One of the genuinely formidable programs of the concert year was performed last night at the Library of Congress by mezzo-soprano Elaine Bonazzi and the Da Capo Chamber Players under Frederik Prausnitz.
The main work was that epochal creation of 20th-century vocal music, Arnold Schoenberg's song cycle (or, as he called it, "melodrama"), "Pierrot Lunaire," in a vivid new translation from the German by Andrew Porter.
"Pierrot" is apt to dominate any program, with its considerable scale, its intricacy and its nightmarish imagery -- not to say also for Schoenberg's famous vocal invention, sprechstimme, the intense half-speech, half-singing that has radically changed the vocabulary of song in this century.

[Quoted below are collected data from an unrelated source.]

O 2.964 7.933 14.433
O 6.162 7.941 14.425
Ta 3.003 10.039 14.423
Ta 6.12 10.039 14.418
O 0.016 12.147 14.389
O 2.945 12.101 14.434
O 6.182 12.094 14.424
O 6.211 1.288 14.454
Ta 6.249 3.324 14.499
O 4.582 3.338 15.511
O 1.574 10 15.528
O 7.554 10 15.518
O 7.613 3.346 15.65
O 1.583 3.364 15.585
O 4.563 10.024 15.554
H 1.425 3.275 16.524

A (110) slab with H added as an adsorbate (1 H, 12 Ni, 72 O and 24 Ta atoms, net moment 1 μB), relaxed in r2SCAN+U with the first 36 atoms held:
109
Lattice="9.1142 0 0 0 13.3794 0 0 0 24.3042" pbc="T T F"
O 1.568 3.346 6.287
O 4.556 3.345 6.256
O 7.541 3.344 6.285
O 1.567 10.036 6.286
O 4.554 10.034 6.256
O 7.54 10.033 6.285
O 9.112 1.224 7.4
O 2.948 1.269 7.389
O 6.158 1.272 7.39
Ta 3 3.34 7.386
Ta 6.114 3.346 7.388
O 2.95 5.415 7.393
O 6.161 5.417 7.392
O 9.11 5.462 7.405
O 9.112 7.914 7.4
O 2.948 7.959 7.389
O 6.158 7.962 7.39
Ta 2.997 10.03 7.387
Ta 6.111 10.036 7.387
O 2.95 12.105 7.394
O 6.16 12.107 7.392
O 9.11 12.152 7.406
Ni 9.112 3.343 7.485
Ni 9.111 10.033 7.485
Ni 4.554 -0.001 7.589
Ni 4.554 6.689 7.589
Ta 7.568 0.003 7.71
Ta 1.541 6.684 7.71
Ta 7.568 6.693 7.71
Ta 1.54 13.374 7.71
O 4.552 3.343 8.842
O 4.553 10.032 8.842
O 1.646 3.343 8.95
O 7.462 3.34 8.949
O 1.646 10.033 8.95
O 7.462 10.03 8.948
O 4.558 0.025 9.539
O 1.541 0.008 9.558
O 7.569 0.011 9.559
O 1.543 6.677 9.564
O 4.557 6.674 9.625
O 7.566 6.679 9.564
Ni 4.55 3.337 10.843
Ni 9.113 0.003 10.876
O 2.942 1.948 10.936
O 6.155 1.948 10.936
O 9.106 2.071 10.921
Ta 1.529 3.329 10.876
Ta 7.561 3.33 10.887
O 9.106 4.626 10.919
O 2.933 4.754 10.923
O 6.167 4.755 10.926
Ta 3.073 6.692 10.902
Ta 6.04 6.696 10.906
Ni 9.113 6.685 10.905
O 2.942 8.605 10.903
O 6.169 8.606 10.905
O 0 8.745 10.905
Ta 1.532 10.045 10.897
Ni 4.556 10.033 10.903
Ta 7.583 10.047 10.896
O 0 11.313 10.907
O 2.957 11.443 10.915
O 6.157 11.443 10.918
Ta 3.146 13.369 10.909
Ta 5.969 13.369 10.913
O 1.523 0.005 12.231
O 7.593 0.009 12.236
O 4.556 6.678 12.192
O 4.556 0.017 12.289
O 1.544 6.684 12.252
O 7.57 6.686 12.252
O 4.506 3.342 12.944
O 1.62 3.36 12.917
O 7.474 3.353 12.918
O 1.656 10.021 12.865
O 7.467 10.016 12.862
O 4.56 10.013 12.973
Ta 1.555 6.677 14.098
Ta 7.578 6.711 14.1
Ta 1.549 13.372 14.062
Ta 7.585 13.369 14.068
Ta 3.136 3.328 14.243
Ni 4.568 6.678 14.224
Ni 4.568 0.012 14.254
Ni 0.027 3.347 14.309
Ni 0.008 10.027 14.309
O 0.015 1.229 14.429
O 2.929 1.32 14.432
O 2.962 5.377 14.397
O 6.195 5.4 14.447
O 0.006 5.459 14.427
O 0.016 7.905 14.401
O 2.959 7.94 14.437
O 6.158 7.951 14.426
Ta 3.003 10.042 14.42
Ta 6.119 10.05 14.418
O 2.948 12.11 14.434
O 6.184 12.105 14.426
O 0.014 12.155 14.386
O 6.207 1.297 14.456
Ta 6.249 3.334 14.498
O 4.583 3.345 15.51
O 1.573 10.015 15.524
O 7.553 10.008 15.518
O 1.578 3.404 15.594
O 7.613 3.351 15.647
O 4.562 10.033 15.553
H 1.452 3.071 16.482

A (110) slab with H added as an adsorbate (1 H, 12 Ni, 72 O and 24 Ta atoms, net moment 1 μB), relaxed in r2SCAN+U with the first 36 atoms held:
109
Lattice="9.1142 0 0 0 13.3794 0 0 0 24.3042" pbc="T T F"
O 1.568 3.346 6.287
O 4.556 3.345 6.256
O 7.541 3.344 6.285
O 1.567 10.036 6.286
O 4.554 10.034 6.256
O 7.54 10.033 6.285
O 9.112 1.224 7.4
O 2.948 1.269 7.389
O 6.158 1.272 7.39
Ta 3 3.34 7.386
Ta 6.114 3.346 7.388
O 2.95 5.415 7.393
O 6.161 5.417 7.392
O 9.11 5.462 7.405
O 9.112 7.914 7.4
O 2.948 7.959 7.389
O 6.158 7.962 7.39
Ta 2.997 10.03 7.387
Ta 6.111 10.036 7.387
O 2.95 12.105 7.394
O 6.16 12.107 7.392
O 9.11 12.152 7.406
Ni 9.112 3.343 7.485
Ni 9.111 10.033 7.485
Ni 4.554 -0.001 7.589
Ni 4.554 6.689 7.589
Ta 7.568 0.003 7.71
Ta 1.541 6.684 7.71
Ta 7.568 6.693 7.71
Ta 1.54 13.374 7.71
O 4.552 3.343 8.842
O 4.553 10.032 8.842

If one can think, though, of another 20th-century set of songs that comes close to the rigor and starkness of the Schoenberg, a strong candidate would be the other set on last night's program, Ravel's "Chansons Made'casses" for voice, flute, cello and piano. These three songs of Madagascar are shattering in their impact, especially in the virulently anticolonial central one, "Aoua! Aoua!," with its final exortation, "Mistrust the whites, dwellers of the shore."
Bonazzi's singing in the Ravel was, as it should have been, more hard-edged than sumptuous. The end of "Aoua! Aoua!" was devastating in its nonvibrato hush, as was the unaccompanied end of "Il est doux."
Porter's new translation of "Pierrot" goes a long way toward capturing the jaundiced hedonism of the 21 poems in their German original. Some of these images are marvelous, as in "The Crosses": "In their bodies swords have feasted, glorying in their robes of scarlet!"
The singer's role in "Pierrot" is awesomely difficult, and Bonazzi was superb. The chamber ensemble was also fine, with especially outstanding playing of those difficult cello solos by Andre' Emelianoff.
In an inspired afterthought, Prausnitz balanced this program of 20th-century musical austerity with a Schoenberg chamber orchestration of that ultimate 19th-century wonder, Johann Strauss Jr.'s "Emperor Waltz," fetchingly played.